§ **TASK TO CARRY OUT**
Using the text on the 60-GHz FMCW transmit modulator, answer these:
(a) What type of architecture is the modulator based upon?
(b) What clock is used to improve the system's chirp linearity?
(c) What RMS frequency error does the FMCW signal reach for a 62-GHz carrier?

§ **TEXT PROVIDED**
Significant research efforts have been made to realize a cost-effective CMOS IC radar for automotive, security, and presence-detection applications. At 60 GHz, sufficient bandwidth is available to achieve the range resolutions needed for high-resolution velocity detection. To realize this capability, Wanghua Wu, Robert Bogdan Staszewski, and John R. Long from Marvell Semiconductor Inc. have designed and implemented a 60-GHz frequency-modulated, continuous-wave (FMCW), digitally intensive transmit modulator. This modulator is based upon a multi-rate, all-digital phase-locked-loop (PLL) architecture.

In addition to sophisticated equipment, 60-GHz test benches often require on-die probing techniques to extract signals from the IC under test.

To improve the system’s chirp linearity, a high-rate digitally controlled oscillator (DCO) clock is used. This DCO is realized from switched-metal capacitors, which are distributed across a transformer-coupled resonator for a 10% tuning range with roughly 1-MHz resolution at 60 GHz. This feature allows the modulated paths to have clock-cycle precision in time.

The measured root-mean-square (RMS) frequency error of the FMCW signal reaches 117 kHz for a 62-GHz carrier. The modulator covers 1.22 GHz with RMS jitter response of 590.2 fs. Settling time was measured down to 3 {micro}s with reference spur levels of -74 dBc and no other significant spurs. See “A 56.4-to-63.4 GHz Multi-Rate All-Digital Fractional-N PLL for FMCW Radar Applications in 65 nm CMOS,” IEEE Journal Of Solid-State Circuits, May 2014, p. 1081.

§ **INFORMATION PROVIDED**
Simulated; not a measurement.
{"formula": "Zr2Fe2Ga", "space_group": "P4/mbm", "property": "magnetic ground state among collinear orders", "method": {"name": "r²SCAN", "program": "dft", "known_error": "On metals of V to Ni other than oxides and halides in our tests, it told rightly whether a magnet has a net moment or is an antiferromagnet in 82 of 96, made strong magnets' net moments 14% too large on average, and gave moments to 13 of 22 that have no magnetic order. Its competing phases and elements may have used any of our builds. Put on one zero, their energies agreed within 0.13 meV per atom in nine of ten, but about one magnetic run in fifty ended in another state."}, "notes": ["The moments are spins alone, and a site's is that within a sphere whose radius is about 0.4 of its atom's shortest bond.", "Moments that are too large can reverse the polarisation's sign, as they do in iron.", "r²SCAN puts the magnetic metals Cr, Fe and Co too low in energy beside many of their compounds, so one that has been made can seem unstable, most of all where that element is among its competing phases.", "In our tests r²SCAN made most magnetic metals' net moments too large, a few by over half. A weak moment can be several times too large, and even a large one may not be real."], "caution": "Some of these results are doubtful; see the notes after them.", "structure": {"cell": {"a": 6.93, "c": 3.512}, "sites": [["Zr", "4g", 0.1816, 0.6816, 0], ["Fe", "4h", 0.3858, 0.8858, 0.5], ["Ga", "2b", 0, 0, 0.5]], "relaxed_in": "r²SCAN", "starting_structure": "a guess, made by putting other elements into a known structure and scaling its cell"}, "values": {"magnetic_order": "ferromagnetic", "kind_of_order_is_decided_in_this_method": true, "net_moment_μB_per_formula_unit": 3.25, "magnetisation_T": 0.45, "site_moments_μB": {"Zr": -0.32, "Fe": 2.21}, "spin_polarisation_at_fermi_level_percent": -12, "list_of_orders": [{"order": "parallel spins", "energy_meV_per_magnetic_atom": 0}, {"order": "spins opposed in none of the Fe–Fe pairs at 2.24 Å, half at 3.51 Å and none at 3.94 Å", "energy_meV_per_magnetic_atom": 28}, {"order": "spins opposed in none of the Fe–Fe pairs at 2.24 Å, none at 3.51 Å and half at 3.94 Å", "energy_meV_per_magnetic_atom": 33}, {"order": "spins opposed in none of the Fe–Fe pairs at 2.24 Å, all at 3.51 Å and all at 3.94 Å", "energy_meV_per_magnetic_atom": 83}, {"order": "spins opposed in all of the Fe–Fe pairs at 2.24 Å, none at 3.51 Å and half at 3.94 Å", "energy_meV_per_magnetic_atom": 214}]}, "ground_state": {"method": "r²SCAN", "program": "dft", "energy_above_hull_meV_per_atom": 227}, "notes_on_the_results": {"notes": ["By their coarse meshes of k-points, the list's energies can be several meV off.", "The polarisation is averaged over about 0.1 eV, and is negative since it favours the minority spin.", "The opposed moments on Zr are too small to count in the order's name, and over 0.5 μB they would make it ferrimagnetic.", "This is the lowest state found from 24 collinear starts. The list's distances and energies, per Fe, are from rougher runs with fewer k-points, on the structure relaxed from parallel spins. With the two compared states relaxed and with the full k-points, the best other state lies 5.9 meV per Fe higher. The best other state turns over less often than the simplest orders do, as with two layers up and two down, or unevenly, as with one spin in four. Against parallel spins, the lowest of the simplest lies at +22 meV per Fe with the full k-points. The list leaves out further states, from +93 up.", "The best other state, which lay at +28 meV per Fe in the rougher runs, has relaxed into a structure that differs from the ground state's by a strain of up to 7.7% and shifts of up to 0.07 Å. A start with parallel spins that is relaxed from there reaches no clearly lower form."]}}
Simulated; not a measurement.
{"formula": "Sn4I7Br", "space_group": "P3m1", "property": "effective masses", "method": {"name": "r²SCAN+rVV10 without spin–orbit coupling or phonons, as the bare bands' conductivity masses, averaged over each edge's carriers at 300 K", "program": "The DFT code and BoltzTraP2 26.3.1", "known_error": "In our tests against HSE06 with spin–orbit coupling, r²SCAN's mean masses were 8% off for the electrons of 12 semiconductors and 13% off for the holes of nine, which were mostly too light."}, "notes": ["A carrier's mass is the harmonic mean over directions.", "The distance to the next band is the least at one k-point, among the states within 0.1 eV of the edge.", "A density-of-states mass gives the effective density of states at 300 K, and can lie under the conductivity mass where a band isn't parabolic.", "Spin–orbit coupling on its heavy atoms can change the masses markedly.", "Values are capped at 50 mₑ. A heavier mass is only rough, and the interpolation's noise can make it far too light.", "The remaining notes are on the crystal's structure and ground state.", "The gap of a halide in r²SCAN+rVV10 is typically 25 to 35% too narrow, by our tests.", "With spin–orbit coupling a gap in r²SCAN+rVV10 is usually too narrow, so it needn't be nearer the real one than the gap without."], "structure": {"cell": {"a": 4.456, "c": 27.732}, "sites": [["Sn", "1a", 0, 0, 0], ["Sn", "1a", 0, 0, 0.2549], ["Sn", "1b", "1/3", "2/3", 0.4909], ["Sn", "1b", "1/3", "2/3", 0.7452], ["I", "1a", 0, 0, 0.5585], ["I", "1a", 0, 0, 0.8128], ["I", "1b", "1/3", "2/3", 0.0676], ["I", "1c", "2/3", "1/3", 0.187], ["I", "1c", "2/3", "1/3", 0.4236], ["I", "1c", "2/3", "1/3", 0.6778], ["I", "1c", "2/3", "1/3", 0.9326], ["Br", "1b", "1/3", "2/3", 0.3112]], "relaxed_in": "r²SCAN+rVV10", "starting_structure": "a guess, made by putting other elements into another crystal's structure, and relaxing or resizing it with learned potentials"}, "values": {"electron_mass_mₑ": 0.53, "electron_masses_by_direction_mₑ": {"in the ab plane": 0.35, "along c": "over 50"}, "electron_density_of_states_mass_mₑ": 0.63, "effective_density_of_conduction_states_at_300_K_per_cm3": 1.2e+19, "conduction_bottom_at": "Γ", "distance_to_the_next_conduction_band_eV": 0.26, "hole_mass_mₑ": 3.0, "hole_masses_by_direction_mₑ": {"in the ab plane": 2.6, "along c": 4.4}, "hole_density_of_states_mass_mₑ": 1.8, "effective_density_of_valence_states_at_300_K_per_cm3": 6.2e+19, "valence_top_at": "Γ", "distance_to_the_next_valence_band_eV": 0.09}, "ground_state": {"method": "r²SCAN+rVV10", "program": "dft", "energy_above_hull_meV_per_atom": 10, "magnetic_order": "none"}, "notes_on_the_results": {"notes": ["Electrons, whose edge lies at Γ: 0.35 mₑ in the ab plane and 710 along c, with a harmonic mean of 0.53. Their density-of-states mass, with all bands and valleys, is 0.63 mₑ. At the edge's own wavevector, the next band lies 0.28 eV higher. Among the states within 0.1 eV of the edge, that vertical distance falls to about 0.26 eV."]}, "run_times": {"this_property": ["r²SCAN+rVV10 single point with band energies (12 atoms, 25 k-points, bands at 19 k-points): 37 s on 4 vCPUs (Intel Xeon).", "r²SCAN+rVV10 single point with band energies, 4 runs (12 atoms, 25 k-points): from 19 s (bands at 77 k-points) to 69 s (bands at 320 k-points) on 16 vCPUs, summing to 2.4 min.", "BoltzTraP2, band interpolation and Boltzmann transport (12 atoms, 7 bands, 167 irreducible k-points): 4 s on 4 vCPUs (AMD EPYC).", "Together these used 41 vCPU-minutes."]}}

§ **TASK ANSWER**
(a) A multi-rate, all-digital phase-locked-loop (PLL) architecture
(b) A high-rate digitally controlled oscillator (DCO) clock
(c) 117 kHz